5 phrases to not say to your partner if you want to stay together in 2017
January 01 2017
By Donna MacMullin
How to avoid squabbles with your significant other.
You know those squabbles you have with your partner that you never saw coming? Or that never needed to happen? Sometimes, we don’t realize how an offhand comment — or the way it’s delivered — can make the other person feel. We don’t mean to wound, but something comes out wrong, or too quickly. It’s easy to get caught in these communication pitfalls, but it’s just as easy to avoid them. Here are five common phrases that are more loaded than they seem:
‘What’s the big deal?’
We’ve all been there: We say or do something seemingly harmless and are blindsided by our partner’s reaction. Before we know it, saying, “What’s the big deal?” actually turns into a really big deal. The problem is there’s a bit of judgement going on, says Nicole McCance, a Toronto psychologist and relationship expert. “You’re insinuating your partner’s feelings aren’t right or justified, and that leaves a person feeling unsupported.” She says it can be helpful to name the emotions, by saying something like: “I’m confused about why you are angry. Can you help me to understand?” This keeps a dialogue happening without dismissing your partner’s feelings.
‘Let’s just drop it’
Moments of conflict are normal in relationships—no one will agree with you all of the time.
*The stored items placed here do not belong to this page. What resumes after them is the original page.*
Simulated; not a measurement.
{"formula": "Ba2Sr4Bi3F2", "space_group": "I4/mmm", "property": "plasma frequency and Fermi velocity", "method": {"name": "r²SCAN+rVV10", "program": "The DFT code and BoltzTraP2 26.3.1", "known_error": "In our tests on 28 metals, its plasma frequencies missed the measured ones by 13% in the median and were mostly too high, most of all in the magnets Fe and FeSn, at 1.7 and 2.6 times the measured."}, "notes": ["BoltzTraP2 interpolated the bands from 157 irreducible k-points. The sums over the Fermi surface are at 300 K, without spin–orbit coupling. The plasma frequency is Drude's, unscreened. All electrons are taken to have one mean free path λ, which isn't calculated. Correlations that make electrons heavier are left out.", "These are the figures of the magnetic order that is given, and can change much with that order."], "caution": "The crystal's structure or ground state is in some doubt; see the notes after the results.", "values": {"plasma_frequency_eV": 1.49, "rms_fermi_velocity_1e5_m_per_s": 2.38, "resistivity_times_mean_free_path_1e-16_ohm_m2": 59.8, "lowest_plasma_frequency_eV": 0.47, "highest_plasma_frequency_eV": 1.8, "resistivity_times_mean_free_path_along_best_axis_1e-16_ohm_m2": 41.3, "resistivity_times_mean_free_path_along_worst_axis_1e-16_ohm_m2": 570, "spin_polarisation_of_current_percent": 24}, "structure": {"cell": {"a": 5.139, "c": 27.444}, "sites": [["Ba", "4e", 0, 0, 0.299], ["Sr", "8g", 0, 0.5, 0.0809], ["Bi", "2a", 0, 0, 0], ["Bi", "4e", 0, 0, 0.1674], ["F", "4e", 0, 0, 0.4094]], "relaxed_in": "r²SCAN+rVV10", "starting_structure": "a calculated one from the Alexandria database"}, "ground_state": {"method": "r²SCAN+rVV10", "program": "dft", "energy_above_hull_meV_per_atom": 62, "magnetic_order": "ferromagnetic", "kind_of_order_is_decided_in_this_method": false}, "notes_on_the_results": {"notes": ["The plasma frequency is 1.80 eV in the ab plane and 0.47 along c, with a root mean square of 1.49.", "The resistivity times λ is 41.3 × 10⁻¹⁶ Ω m² in the ab plane and 570 along c, with a harmonic mean of 59.8.", "The mean plasma frequency is 1.18 eV for the majority spin and 0.92 eV for the minority spin, which add in squares. In these sums the two spins have 0.41 and 0.09 states per eV and atom, with root-mean-square velocities of 2.07 and 3.49 × 10⁵ m/s. With one relaxation time, the current's spin polarisation is 24%, in favour of the majority spin.", "The remaining notes are on the crystal's structure and ground state.", "The magnetic order is undecided, since no order with opposed spins was tried. DFT often gives a metal weak moments that the real one lacks, so this one's may not be real."]}, "run_times": {"this_property": ["r²SCAN+rVV10 single point with band energies, 5 runs (11 atoms, 256 k-points, spin-polarised): from 16 s (bands at 30 k-points) to 76 s (bands at 320 k-points) on 16 vCPUs (AMD EPYC), summing to 3.8 min.", "BoltzTraP2, band interpolation and Boltzmann transport, 3 runs (11 atoms, 12 bands): from 4 s (30 irreducible k-points) to 5 s (157 irreducible k-points) on 4 vCPUs (Intel Xeon), summing to 13 s.", "Together these used 61 vCPU-minutes."]}}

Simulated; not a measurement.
{"formula": "KHCO3", "space_group": "P2_1/c", "property": "effective masses", "method": {"name": "r²SCAN+rVV10 without spin–orbit coupling or phonons, as the bare bands' conductivity masses, averaged over each edge's carriers at 300 K", "program": "The DFT code and BoltzTraP2 26.3.1", "known_error": "We have no test on bands as narrow as its holes', whose masses depend strongly on the functional, and whose real carriers often hop as small polarons, while in our tests the electrons' masses of 12 semiconductors were 8% off HSE06's."}, "notes": ["The layers lie in the ab plane.", "A carrier's mass is the harmonic mean over directions.", "The distance to the next band is the least at one k-point, among the states within 0.1 eV of the edge.", "Values are capped at 50 mₑ. A heavier mass is only rough, and the interpolation's noise can make it far too light.", "The remaining notes are on the crystal's structure and ground state.", "The gap in r²SCAN+rVV10 is typically 20 to 30% too narrow, by our tests."], "structure": {"cell": {"a": 3.62, "b": 5.572, "c": 14.984, "beta": 105.48}, "sites": [["K", "4e", 0.0364, 0.0363, 0.166], ["H", "4e", 0.4818, 0.6948, 0.014], ["C", "4e", 0.3761, 0.5266, 0.1182], ["O", "4e", 0.2816, 0.5473, 0.1923], ["O", "4e", 0.4213, 0.7328, 0.0748], ["O", "4e", 0.4321, 0.1703, 0.5816]], "relaxed_in": "r²SCAN+rVV10", "starting_structure": "a measured one, of the deuterated compound, from the Crystallography Open Database"}, "values": {"electron_mass_mₑ": 0.84, "electron_masses_by_direction_mₑ": {"at 3° from the normal to the bc plane": 1.6, "across that direction": 0.68}, "electron_mass_within_layers_mₑ": 0.94, "electron_density_of_states_mass_mₑ": 0.88, "effective_density_of_conduction_states_at_300_K_per_cm3": 2.1e+19, "conduction_bottom_at": "Γ", "distance_to_the_next_conduction_band_eV": 0.2, "hole_mass_mₑ": 5.0, "hole_masses_by_direction_mₑ": {"at 7° from c": 2.4, "along b": 6.1, "at 7° from the normal to the bc plane": "over 50"}, "hole_mass_within_layers_mₑ": 8.4, "hole_density_of_states_mass_mₑ": 7.6, "effective_density_of_valence_states_at_300_K_per_cm3": 5.2e+20, "valence_top_at": "Γ", "distance_to_the_next_valence_band_eV": 0.0}, "ground_state": {"method": "r²SCAN+rVV10", "program": "dft", "energy_above_hull_meV_per_atom": 0, "magnetic_order": "none"}, "notes_on_the_results": {"notes": ["Holes, whose edge lies at Γ: 2.42 mₑ at 7° from c, 6.08 along b and 57 at 7° from the normal to the bc plane, with a harmonic mean of 5.04. Within the layers the mass runs from 6.08 mₑ along b to 13.6 along a, with a harmonic mean of 8.41. Their density-of-states mass, with all bands and valleys, is 7.59 mₑ. At the edge's own wavevector, the next band lies 0.22 eV lower. Among the states within 0.1 eV of the edge, that vertical distance falls to zero.", "The remaining notes are on the crystal's structure and ground state.", "Its volume ends 5% smaller than in the measured structure from which it began. The calculation leaves out thermal and zero-point expansion."]}, "run_times": {"this_property": ["r²SCAN+rVV10 single point with band energies, 6 runs (24 atoms, 30 k-points): from 8 s (bands at 54 k-points) to 32 s (bands at 242 k-points) on 16 vCPUs, summing to 2.0 min.", "BoltzTraP2, band interpolation and Boltzmann transport (24 atoms, 6 bands, 661 irreducible k-points): 25 s on 4 vCPUs (AMD EPYC).", "Together these used 34 vCPU-minutes."]}}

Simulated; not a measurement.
{"formula": "RbAuP", "space_group": "Cmce", "property": "electric field gradients and quadrupole couplings", "method": {"name": "r²SCAN+rVV10", "program": "dft", "known_error": "In our tests on 74 crystals, 83 quadrupole couplings of various elements lay typically 10% from the measured ones, and within 25% four times in five, though small ones can be far off."}, "notes": ["The gradients are for atoms at rest. Vzz is the tensor's principal value of largest size. A coupling is the size of eQVzz/h, for the isotope's tabulated quadrupole moment Q (Stone, IAEA, INDC(NDS)-0833, 2021). The gradients are calculated with harder PAW data than usual, which can change the gradients at elements other than Au by about a tenth.", "Spin–orbit coupling is left out, which can move the gradients at and beside Au. In our tests it moved some heavy elements' by next to nothing, and Bi's in Bi₂Se₃ by over half."], "caution": "Some of these results are doubtful; see the notes after them.", "structure": {"cell": {"a": 6.628, "b": 12.233, "c": 8.166}, "sites": [["Rb", "8f", 0, 0.147, 0.1212], ["Au", "8e", 0.25, 0.4084, 0.25], ["P", "8f", 0, 0.088, 0.5414]], "relaxed_in": "r²SCAN+rVV10", "starting_structure": "a guess, made by putting other elements into another crystal's structure, and relaxing or resizing it with learned potentials"}, "values": {"sites": {"Rb": {"Vzz_1e21_V_per_m2": -2.62, "asymmetry": 0.87, "isotope": "87Rb", "quadrupole_coupling_size_MHz": 8.44, "highest_NQR_line_MHz": 4.73}, "P": {"Vzz_1e21_V_per_m2": 7.28, "asymmetry": 0.48}}}, "ground_state": {"method": "r²SCAN+rVV10", "program": "dft", "energy_above_hull_meV_per_atom": 0, "magnetic_order": "none"}, "notes_on_the_results": {"notes": ["By Löwdin's projections, Au's d orbitals hold 9.71 electrons, and dxy + dx²−y² − (dxz + dyz)/2 − dz² is +0.22, with z along the axis of Vzz. These counts move charge from anions to cations, so they compare only between sites with like neighbours, and to about 0.03 electron. A positive imbalance makes Vzz more positive, but uneven p orbitals, which aren't counted, often outweigh it.", "Where the asymmetry is near 1, Vzz's sign and axis say little.", "The remaining notes are on the crystal's structure and ground state.", "At its size, the gap in r²SCAN+rVV10 is typically 20 to 40% too narrow, by our tests, and can be under half the real one."]}, "run_times": {"this_property": ["r²SCAN+rVV10 single point with electric field gradients (12 atoms, 144 k-points, 800 eV cutoff): 42 s on 4 vCPUs (AMD EPYC).", "r²SCAN+rVV10 single point (12 atoms, 144 k-points): 65 s on 4 vCPUs (Intel Xeon).", "Together these used 7.1 vCPU-minutes."]}}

If your instinct is to cut the conversation short before it escalates, McCance says a better way to communicate this sentiment might be to ask, “Can we let it go?” “The truth is successful couples are able to let some things go,” she says. Shutting a conversation down is not the answer if something is truly bothering you, but sometimes it’s OK to agree to disagree.
‘Did you need to buy that?’
Money can be a stressful topic, but it’s important to think about the way you question your partner’s spending habits. “I always encourage couples to share their feelings more specifically, so instead [of questioning a purchase] say something like, ‘It makes me nervous when I look at our bank account,’” says McCance. If you state what you’re feeling, your partner is likely to be less defensive, “because the truth is, it’s actually your problem — you feel anxious about spending, not your partner,” and you need to help them to understand why.
‘You always do X’ or ‘You never do Y’
We all have idiosyncrasies and annoying habits. The trouble starts when these lead to resentment and nagging. “It’s hard not to say ‘never’ but it’s better to remove the absolute words,” says McCance. There’s a difference between taking issue with the behaviour, as opposed to the person. “The key for change is to point out the impact the particular behaviour has on you,” she says, adding that it’s also helpful, if you’re on the receiving end of a comment like this, to say something like “that makes me feel incompetent” to give your partner the chance to understand the impact their statement has.
‘Do what you want’
“Go for it”, “fill yer boots”, “knock yourself out…” There are many ways to express support, but if the tone is passive aggressive rather than encouraging, it can spell trouble. “This can be quite hurtful, because you’re essentially withdrawing from your partner,” McCance says. If there’s a sense of complacency and that you don’t care anymore, your partner will feel alone. “It would be better to say something like ‘I can’t get through to you right now, let’s talk later.’”
If all of this leaves you feeling like you say it best when you say nothing at all, beware: silence is a common danger zone too. “You know when your partner’s silence is a form of punishment,” says McCance. “A lot of people need to learn how to apologize or reach out to their partner. Sometimes you don’t have to say anything, but initiate some sort of physical affection, like a back rub, and that way your partner is more likely to engage.”